< Back to Blog

Finnhub Sentiment Integration: How I Pull, Normalize, and Age-Weight News Scores for the Alpaca Bot

TL;DR / Key Takeaways

  • Finnhub's /news-sentiment endpoint returns a normalized score between -1 and 1, but it treats a two-hour-old article the same as a two-minute-old one — that is a problem for intraday signals.
  • Age-weighting with an exponential decay function reduces the influence of stale news without discarding it entirely.
  • Combining the age-weighted sentiment score with a volatility filter prevents the bot from trading on noise during low-liquidity periods.
  • The full pipeline runs in under 200ms per ticker, which is fast enough for a 5-minute signal refresh cycle on the Alpaca bot.

The Alpaca stock bot I run alongside the Kalshi weather bot uses three inputs to decide whether to place a trade: technical indicators, Kronos AI time-series predictions, and news sentiment from Finnhub. Of the three, sentiment is the most volatile and the most abused.
┄┄┄┄┄┄
### EXERCISE BRIEF
Which three inputs does the Alpaca stock bot use to decide whether to place a trade, according to the blog post on Finnhub sentiment integration? List them all.

### DATASET EXCERPTS
┄┄┄┄┄┄
Relaxed structures from a DFT study of Se on O's site in Al2O3 (R-3c)

They can include metastable forms and reference structures, such as a clean host or a free molecule. Learned potentials proposed many of the starting structures, and made any amorphous part.

A periodic cell (Al32O47Se, charge +5, atomic moments summing to 0.8 μB), relaxed in r2SCAN:
80
Lattice="-4.7595 -8.2436 0 -9.5189 0 0 -4.7595 -2.7479 -8.6638" pbc="T T T"
Al -9.509 -5.474 -8.661
Al -14.247 -8.215 -8.428
Al -9.477 -8.169 -8.394
Al -11.864 -4.158 -8.399
Al -7.189 -4.086 -8.402
Al -4.745 -2.718 -8.307
O -13.358 -9.606 -7.599
O -8.559 -9.585 -7.626
O -15.915 -8.276 -7.642
O -11.144 -8.322 -7.636
O -13.523 -6.726 -7.602
O -6.219 -5.455 -7.649
O -13.531 -4.208 -7.629
O -11.19 -2.625 -7.581
O -6.41 -2.604 -7.646
O -8.777 -6.729 -7.537
O -10.962 -5.479 -7.539
O -8.786 -4.211 -7.539
Al -11.878 -6.872 -6.745
Al -7.112 -6.788 -6.749
Al -9.525 -2.727 -6.736
Al -16.562 -9.445 -6.428
Al -11.934 -9.618 -6.341
Al -14.241 -5.503 -6.346
Al -9.509 -5.483 -6.143
O -15.04 -9.72 -5.461
O -12.605 -8.113 -5.456
O -15.197 -6.831 -5.465
O -5.579 -4.048 -5.49
O -10.289 -9.612 -5.438
O -7.873 -8.171 -5.426
O -10.447 -6.858 -5.38
O -7.847 -5.595 -5.388
O -12.637 -5.524 -5.412
O -10.264 -3.99 -5.385
O -8.047 -2.727 -5.42
Se -4.525 -2.733 -5.216
Al -14.276 -8.221 -4.705
Al -9.485 -8.163 -4.513
Al -7.188 -4.097 -4.511
Al -11.76 -4.285 -4.419
Al -11.885 -6.926 -4.094
Al -7.11 -6.834 -4.103
Al -9.52 -2.724 -4.113
O -6.199 -8.222 -3.303
O -13.535 -6.978 -3.297
O -11.192 -2.844 -3.271
O -8.788 -1.247 -3.303
O -10.97 -8.253 -3.205
O -8.761 -6.974 -3.244
O -11.152 -5.439 -3.194
O -6.382 -5.375 -3.214
O -8.598 -4.096 -3.246
O -3.803 -4.133 -3.207
O -6.399 -2.849 -3.207
O -4.003 -1.257 -3.221
Al -4.745 -2.743 -2.473
Al -9.483 -5.489 -2.409
Al -4.724 -5.548 -2.434
Al -7.191 -1.372 -2.44
Al -2.33 -1.304 -2.44
Al -14.266 -8.235 -2.164
Al -9.494 -8.175 -1.905
Al -11.847 -4.149 -1.866
Al -7.178 -4.121 -1.912
O -5.424 -4.104 -1.161
O -3.213 -2.64 -1.16
O -5.589 -1.453 -1.151
O -7.847 -8.361 -1.098
O -10.221 -6.744 -1.075
O -12.835 -5.48 -1.086
O -8.053 -5.48 -1.092
O -10.219 -4.216 -1.105
O -7.842 -2.601 -1.09
O -12.72 -8.329 -1.025
O -5.422 -6.849 -1.02
O -10.364 -1.273 -1.041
┄┄┄┄┄┄
### THE ANSWER
Technical indicators, Kronos AI time-series predictions, and news sentiment from Finnhub.